**WHAT YOU NEED TO DO:** How many lines in the material below include the string "parallel"? Answer with the number only.

******

Ge3Si3N8 (space group #5), under biaxial strain of +2% in the (010) plane by PBE0@PBE → calculated minimum direct energy gap 5.067 eV
TiSiO4 (space group #82) by PBEsol → calculated minimum direct energy gap 4.325 eV
TiSi2O6 (space group #5), -2.4% biaxial strain in (001), no Poisson relaxation by PBE0 → calculated minimum direct energy gap 6.984 eV
LiBiV4O12 (space group #2), 7.5 GPa by PBE0 → calculated minimum direct energy gap 3.091 eV
K2S3 (space group #36), under biaxial strain of -3% in the (001) plane by LDA → calculated minimum direct energy gap 1.207 eV
Mg2CdZnTe4 (space group Cm) by r2SCANh → calculated minimum direct energy gap 2.366 eV
BaPbTi2O6 (space group I4mm) by PBE → calculated minimum direct energy gap 2.128 eV
BaPI (space group #9), under biaxial strain of +2.4% in the (010) plane by GLLB-SC → calculated minimum direct energy gap 1.140 eV
NaLiClBr (space group #160) by GW (G0W0@PBE) → calculated minimum direct energy gap 7.000 eV
Li2ClBr (space group R-3m) by HSE06@PBE → calculated minimum direct energy gap 6.120 eV
NaNbO2S (space group #123) by HSE06 → calculated minimum direct energy gap 1.644 eV
gamma-Si3N4 (space group Fd-3m), -1.6% biaxial strain in the (001) plane by HSE06@PBE → calculated minimum direct energy gap 4.680 eV [experiment: unstrained Si3N4 (cubic spinel, Fd-3m): band gap = 4.8 eV (powder, soft X-ray absorption and emission spectroscopy)]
crystal	space group	functional	CBM effective mass [m_e]
Mg3Zn2O5	C2/m	PBEsol	0.29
Calculated properties

| Compound | Symmetry | System | Theory | Remark | Net magnetic moment [μB/atom] | lab value |
|---|---|---|---|---|---|---|
| Cu₃Co₃Ni₅ | Cm, No. 8 | - | mBEEF | - | 0.79 | - |
| Co4PdNi | Amm2 | - | r2SCAN meta-GGA | - | 1.38 | - |
| Bi₃RuMnP | Pm, No. 6 | - | DFT (PBEsol) | not the ground state | 0.35 | - |
| Fe₄Mn | Fmmm, No. 69 | - | DFT-LDA | - | 1.81 | - |
| In₄Eu | - | slab cut parallel to the (110) plane, ~9 Å thick | HSE06 hybrid DFT | - | 1.45 | - |
| Ti₄EuBa₃O₁₀ | I4/mmm, No. 139 | - | HSE06 hybrid DFT | - | 0.40 | - |
| AgCrP2S6 | P2/c | sheet, 1 layer | r2SCAN+rVV10 | not the ground state | 0.30 | - |
| In₅TiSc₄ | P4/mmm, No. 123 | - | DFT (PBEsol) | doubtful: two programs disagree under PBEsol | 0.16 | - |
| NiBaO₂ | - | slab cut parallel to the (100) plane, ca. 14 Å thick, outermost oxygen exchanged for selenium | HISS | - | 0.00 | - |
| Al₂Fe₃Ge | P6₃/mmc, No. 194 | (10-10) surface, 8.4 Å thick layer | r2SCAN meta-GGA | - | 1.13 | - |
| NiPdCo₂ | P-6m2, No. 187 | (11-20) surface, 6.4 Å thick layer | HSE06 hybrid DFT | - | 1.33 | - |
| VP₂S₆ | R3, No. 146 | 2D form, number of layers: 1 | r2SCAN+D3(BJ) | - | 0.11 | - |
| MnRuIrGe | F-43m | - | r2SCAN+rVV10 | - | 1.01 | - |
| VCuK₂Se₄ | Fddd, No. 70 | (100) surface, 4.2 Å thick layer | HISS | - | 0.25 | - |
| Pb₃Fe₂V | Cmmm, No. 65 | - | DFT (PBEsol) | - | 0.83 | - |
| NdCo2B2 | I4/mmm | - | TM | - | 0.63 | saturation moment per atom 0.252 μB |
| Al₃CoPtRu | P4mm, No. 99 | - | LAK | - | 0.09 | - |
| NaCl-type dysprosium monoselenide | - | - | r2SCAN meta-GGA | - | 2.21 | - |
| Ni₃CoFe | Cmcm, No. 63 | (010) surface, 17.3 Å thick layer | DFT (PBEsol) | - | 1.27 | - |
| MnPd4Al5 | P4/mmm | (110) surface, 8.5 Å film | HSE06 hybrid DFT | - | 0.36 | - |
| CrMgRbF₆ | P312, No. 149 | (11-20) surface, 5.2 Å thick layer | r2SCAN+rVV10 | - | 0.33 | - |
| Mo4AlS8 | I-4m2 | (001) surface, 4.8 Å film | DFT-LDA | - | 0.00 | - |
| Ni₅Pt₄Mn₄ | I4/m, No. 87 | - | r2SCAN meta-GGA | not the ground state | 1.55 | - |
| MnBa₂B₂O₆ | C2/m, No. 12 | - | r2SCAN+rVV10 | not the ground state | 0.45 | - |
| SrCrNiP2 | I-4m2 | (100) surface, 15.2 Å film | r2SCAN meta-GGA | - | 0.43 | - |
| vanadium dioxide(R) | - | (100) surface, 6.8 Å thick layer | DFT (PBEsol) | - | 0.33 | - |
| Fe₃VZr₂ | P6₃/mmc, No. 194 | (10-10) surface, 4.3 Å thick layer | DFT (PBEsol) | doubtful | 0.68 | - |
| CrAsTe | P213 | (001) surface, 6.3 Å film | HISS | - | 1.00 | - |
| Zn₄Eu₂Si₃Ge | Amm2, No. 38 | - | DFT (PBEsol) | - | 1.38 | - |
| fcc cobalt | - | - | DFT (PBEsol) | - | 1.58 | saturation moment per atom 1.7 μB (fcc, bulk phase value) |
| PdNiMn₂ | P4/mmm, No. 123 | - | DFT-LDA | - | 2.11 | - |
| IrCs₂ClBr₅ | I4mm, No. 107 | (100) surface, 14.7 Å thick layer | r2SCAN+D3(BJ)-ATM | - | 0.11 | - |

******

**EXERCISE ANSWER:** 2